Kurds Struggle to Avoid Regional Conflicts

"It's their geopolitics that dictates their decisions," said Hiwa Osman, an analyst of Iraqi and Kurdish affairs based in Erbil. "The difference is understandable: The KDP lives on the border with Syria, the Islamic State [IS] and Turkey. The PUK lives on the borders of Iran and [the rest of] Iraq and has no borders with Turkey."

The occasionally divergent policies on important issues in Iraq and the region are due to longstanding mutual distrust between the parties. Instead of empowering the Kurdistan Regional Government (KRG) to formulate and direct Kurdish policy on Iraqi and regional issues, the KDP and PUK appear to be taking affairs into their own hands.

While the KDP is advancing its vision through its control of KRG senior positions such as president and prime minister, the PUK acts relatively independently using its affiliated armed forces. The latter also has control over local administrations in Kirkuk and Sulaimaniyah provinces, putting it at odds sometimes with official KRG policy.

For instance, while the KRG (and KDP) are against the formation of Iranian-backed paramilitary Popular Mobilization Units in areas under the Kurdish peshmerga's control, the PUK has adopted a more lukewarm position, allowing some units to operate in areas under PUK control.

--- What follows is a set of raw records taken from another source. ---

Within ML-DFT-HSE06, K₃Ac₃NpS₈ (R3̄m) is found to have an estimated VBM–CBM gap of 2.86 eV.
Within ML-DFT-HSE06, B₄AsNO₂F₁₄ (C2/m) is found to have an estimated VBM–CBM gap of 5.02 eV.
Within ML-G0W0 with spin-orbit coupling, BaBi₃Te₃IF₄ (P3m1) is found to have an estimated VBM–CBM gap of 1.50 eV.
Ba₃HfIr₂Se₉ (P6₃/mmc) was studied in ML-DFT-HSE06, where its estimated VBM–CBM gap equals 0.66 eV.
Within ML-GW (G0W0@r2SCAN), In₂TeSe₂ (I4₁md) is found to have an estimated VBM–CBM gap of 2.64 eV.
Within ML-DFT-HSE06, CrTiNbO₆ (P312) is found to have an estimated VBM–CBM gap of 3.37 eV.
Ba₃SrGe₂Se₈ (Pm) was studied in ML-DFT-HSE06, where its estimated VBM–CBM gap equals 2.42 eV.
Within ML-DFT-HSE06, Na₅NbWS₈ (P4̄) is found to have an estimated VBM–CBM gap of 2.38 eV.
Within ML-DFT-HSE06, KSbSe₂ (R3̄) is found to have an estimated VBM–CBM gap of 2.14 eV.
NSClF4 (I4cm) was studied in ML-DFT-HSE06, where its estimated VBM–CBM gap equals 4.15 eV.
FrK3H4C16O16F8 (Fdd2) was studied in ML-DFT-HSE06, where its estimated VBM–CBM gap equals 5.14 eV.
Within ML-DFT-HSE06, C₁₄H₁₄F₂N₂NiO₁₀S₂ (P1̄) is found to have an estimated VBM–CBM gap of 4.17 eV.
Within ML-HSE06 with spin-orbit coupling, ScSb₂S₄Br (C2/m) is found to have an estimated VBM–CBM gap of 1.88 eV.
Within ML-DFT-HSE06, Sr₃Mg₃HfSn₅O₁₈ (P2₁/m) is found to have an estimated VBM–CBM gap of 4.31 eV.
Within ML-G0W0 with spin-orbit coupling, KNa₃Sc₄Te₈ (Cmm2) is found to have an estimated VBM–CBM gap of 1.59 eV.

During a civil war in the mid-1990s, the KDP and PUK fought over limited local resources. The KDP came to rely on Turkey for assistance, and later the Iraqi government, while the PUK enjoyed Iran's support. At the end of the bloody war in 1997, the two parties established separate spheres of dominance, with the PUK controlling southern Iraqi Kurdistan and the KDP controlling the north.